-- Description of the task --
From the records below, please repeat exactly the line that has "SCAN & 14.4 \\", the line that has "r2SCAN+D4 & 24.6 \\", and every line between them, and nothing else.

Stored items
formula & space group & measured & functional & volume [Å³ per atom] \\
\hline
hauerite (MnS2) & Pa-3 & volume 18.76 Å³/atom (diffraction) & r2SCAN & 18.6 \\
ClHg & I4/mmm & volume 27.35 Å³/atom (diffraction) & SCAN & 28.1 \\
K$_{2}$Se$_{6}$Sn$_{2}$Zn & P4/ncc & volume 29.55 Å³/atom (293 K, diffraction) & vdW-DF2 & 33.4 \\
BaO$_{9}$Te$_{4}$ & C2/c & volume 16.88 Å³/atom (293 K, diffraction) & PBE0 & 17.4 \\
B2 ZrRu & Pm-3m & volume 17.21 Å³/atom (diffraction) & rev-vdW-DF2 & 17.2 \\
NaYbP2S6 & P-1 & - & r2SCAN & 22.6 \\
TmPt2 & Fd-3m & volume 17.97 Å³/atom (diffraction) & MS2 & 17.8 \\
zircon-type CrO$_{4}$Y & - & volume 13.17 Å³/atom (diffraction) & revPBE & 13.8 \\
Al$_{14}$Ca$_{12}$O$_{33}$ & I$\bar{4}$ & - & SCAN & 14.4 \\
MnNi & P4/mmm & volume 11.89 Å³/atom (diffraction) & r2SCAN+rVV10 & 12.3 \\
KBiSe2 & R-3m & volume 30.22 Å³/atom (298 K, diffraction) & r2SCANh & 30.4 \\
NbFeSb & F-43m & - & vdW-DF3-opt2 & 17.3 \\
La2ZrS5 & Pnma & volume 21.71 Å³/atom (100 K, diffraction) & HSE06 & 21.9 \\
DyNiSb & F-43m & volume 20.92 Å³/atom (diffraction) & RPBE & 22.0 \\
tetragonal STl & I4/mcm & volume 25.76 Å³/atom (diffraction) & optB86b-vdW & 26.1 \\
carlinite (STl$_{2}$) & - & volume 28.91 Å³/atom (diffraction) & HSE06 & 32.2 \\
SSiZr & P4/nmm & volume 16.95 Å³/atom (diffraction) & r2SCAN-L & 17.1 \\
KS$_{8}$Sb$_{5}$ & Pc & - & HSE06 & 27.9 \\
EuKPSe$_{4}$ & P2$_{1}$/m & volume 29.30 Å³/atom (173 K, diffraction) & HSE06 & 31.0 \\
1T-PdTe$_{2}$ & - & volume 23.90 Å³/atom (113 K, diffraction) & r2SCAN+D4 & 24.6 \\
O$_{13}$V$_{6}$ & C2/m & volume 11.49 Å³/atom (diffraction) & r2SCAN+rVV10 & 11.3 \\
Ru$_{2}$Si$_{2}$U & I4/mmm & volume 16.32 Å³/atom (diffraction) & r2SCAN0 & 16.5 \\
orthorhombic HfO$_{3}$Pb & Pbam & volume 13.97 Å³/atom (diffraction) & rev-vdW-DF2 & 14.1 \\
InNaSe$_{2}$ & R$\bar{3}$m & volume 23.79 Å³/atom (diffraction) & r2SCAN+rVV10 & 23.7 \\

-- Response to this exercise --
Al$_{14}$Ca$_{12}$O$_{33}$ & I$\bar{4}$ & - & SCAN & 14.4 \\
MnNi & P4/mmm & volume 11.89 Å³/atom (diffraction) & r2SCAN+rVV10 & 12.3 \\
KBiSe2 & R-3m & volume 30.22 Å³/atom (298 K, diffraction) & r2SCANh & 30.4 \\
NbFeSb & F-43m & - & vdW-DF3-opt2 & 17.3 \\
La2ZrS5 & Pnma & volume 21.71 Å³/atom (100 K, diffraction) & HSE06 & 21.9 \\
DyNiSb & F-43m & volume 20.92 Å³/atom (diffraction) & RPBE & 22.0 \\
tetragonal STl & I4/mcm & volume 25.76 Å³/atom (diffraction) & optB86b-vdW & 26.1 \\
carlinite (STl$_{2}$) & - & volume 28.91 Å³/atom (diffraction) & HSE06 & 32.2 \\
SSiZr & P4/nmm & volume 16.95 Å³/atom (diffraction) & r2SCAN-L & 17.1 \\
KS$_{8}$Sb$_{5}$ & Pc & - & HSE06 & 27.9 \\
EuKPSe$_{4}$ & P2$_{1}$/m & volume 29.30 Å³/atom (173 K, diffraction) & HSE06 & 31.0 \\
1T-PdTe$_{2}$ & - & volume 23.90 Å³/atom (113 K, diffraction) & r2SCAN+D4 & 24.6 \\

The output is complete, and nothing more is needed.